On the other hand, when things did not go well respondents were just as likely to cite the lack of management support as a critical factor in their being behind. The technology suppliers we spoke with agreed that management deserved the kudos as well as the raspberries when digital maturity lags.

Everyone knows the future is digital, says Newton, but some leaders might not yet have the vision for what that means for their own organization. “They know they need to start but they don’t know where,” he says. They’re collecting loads of data from the plant and factory floor, but they don’t yet see how that data might unlock new business models and revenue streams. None of this is obvious. “A lot of folks are trying to figure out what is the first step, what technology and projects should they be tackling.”

To the engineering staff, dithering while others take advantage might well come off as a failure of leadership.
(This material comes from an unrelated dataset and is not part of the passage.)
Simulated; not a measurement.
{"formula": "MoN", "space_group": "P6_3mc", "property": "vacancy", "of": {"defect": "N vacancy", "charge": 0}, "method": {"name": "r²SCAN supercell, relaxed in a fixed cell", "program": "dft", "known_error": "In 25 pure metals the vacancy's energy was 0.3 eV from the measured one on average and up to 1.1 eV off; no alloy or metallic compound was checked, and of magnetic compounds only two oxides, whose O vacancies were 0.3 and 0.9 eV too high."}, "notes": ["An element's sites are numbered in the order in which the structure lists them."], "structure": {"cell": {"a": 5.737, "c": 5.638}, "sites": [["Mo", "2a", 0, 0, 0], ["Mo", "6c", 0.4858, 0.5142, 0.0066], ["N", "2b", "1/3", "2/3", 0.7313], ["N", "6c", 0.1665, 0.8335, 0.263]], "relaxed_in": "r²SCAN", "starting_structure": "a measured one from the Crystallography Open Database"}, "values": {"formation_energy_with_its_atom_put_in_its_element_eV": null, "element_as": null, "change_of_net_moment_muB": null}, "ground_state": {"method": "r²SCAN", "program": "dft", "energy_above_hull_meV_per_atom": 33, "magnetic_order": "none"}, "notes_on_the_results": {"notes": ["Its energy isn't settled. The crystal itself has a lower form, into which the defect lets it relax. With the atom put back, the supercell of 96 atoms relaxes to 3 meV per atom under the crystal, or 0.28 eV in all. There Mo has moved furthest, by 0.13 Å, and to within 0.1 Å the space group is Cmc2_1. In a metal, so small a gain may come from the sampling of k-points. In a supercell of 96 atoms that repeats every 9.9 Å, the calculation gave 2.25 eV for the vacancy on N2, against N₂ molecules. The vacancy is set against the supercell relaxed without it, which lies 0.28 eV under the undistorted crystal. A lone vacancy's energy in this crystal may be very different, so nothing here counts as a value. A learned potential (PET-OMat) gave DFT its first guess."]}, "run_times": {"this_property": ["The learned potential PET-OMat, relaxations of a supercell with a vacancy (95 atoms, 2 defect positions): 38 s on 16 vCPUs (AMD EPYC).", "r²SCAN relaxation in a fixed cell, 3 runs (3×3×3 k-mesh): from 90 s (95 atoms, 5 steps) to 2.8 min (96 atoms, 5 steps) on 16 vCPUs (AMD EPYC), summing to 7.1 min.", "r²SCAN single point, 9 runs: from 16 s (16 atoms, 1,080 k-points) to 7.8 min (96 atoms, 180 k-points) on 16 vCPUs (AMD EPYC), summing to 26 min.", "r²SCAN single point (16 atoms, 162 k-points): 16 s on 4 vCPUs (AMD EPYC).", "Together these used 9.1 vCPU-hours.", "Its runs, timed or not, include those on the perfect crystal, but not any shared ones behind its element's energy."]}}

Technology vendors do share at least some of the blame, adds Michael Risse, CMO at Seeq, a provider of advanced analytics for process manufacturers. “Vendors are failing to provide opportunities to start small and prove themselves versus requiring a big, top-down investment. You hear people talk about getting out of [proof of concept] hell but we haven’t seen that as an issue.” The best practice is to start small, expanding what works or else moving on to the next experiment. Without a concrete starting place in mind, executives should lean on their technology providers for ideas.        

Controlling the purse strings

When it comes to deciding to go forward with a specific advanced technology investment, the respondent companies were pretty closely split between corporate and plant management decision-makers. The technology providers interviewed generally agree top management approval is required for large purchases. But plant managers make autonomous purchases under a certain amount, as they know what is needed and what works.

The chief technology officer (CTO) can play a critical role in bridging operational technology (OT) and information technology (IT) when buying advanced solutions, says Huggins. “They are able to balance both sides, buying things that work and add real value, without rogue elements. With big data and data analytics, more and more of that is happening outside the plant. But plants are running the proofs of concept and use-case development,” he adds. “Someone has to make sure it works.”

In Zornio’s experience, most of the automation technology buying decisions are still made at the plant level. “That’s because the automation equipment has historically been bought like any other capital piece of equipment—automation the machine builder or plant designer already decided on.” But when it comes to buying technology to improve plant and factory performance, “now we are seeing people trying to make more strategic corporate decisions with digital transformation teams at the corporate level.”

According to the survey, most manufacturers have designated a specific role to head up digitization efforts, with titles such as “chief digital officer” or “head of digital transformation.”

“Some companies are highly centralized with central ownership, some are highly decentralized with purchasing and decisions in the plant,” says Risse. “What is needed in either case is a leader/owner/champion to evaluate and act.”

The technology providers we spoke to did not see much of a distinction between the views of U.S. manufacturers on their state of digital maturity vs. those of manufacturers in the rest of the world. The U.S. and Europe may have started out ahead on advanced technology adoption, but Asia and developing regions soon caught up, says Zornio. “In the Middle East and Asia, they all have joint ventures” with large partners in other regions.

“We see worldwide interest in the next generation of innovation—what’s beyond the last 30 years of historian and spreadsheet—as the backbone of analytics,” says Risse. Everyone, it seems, wants the benefits that advanced technologies bring.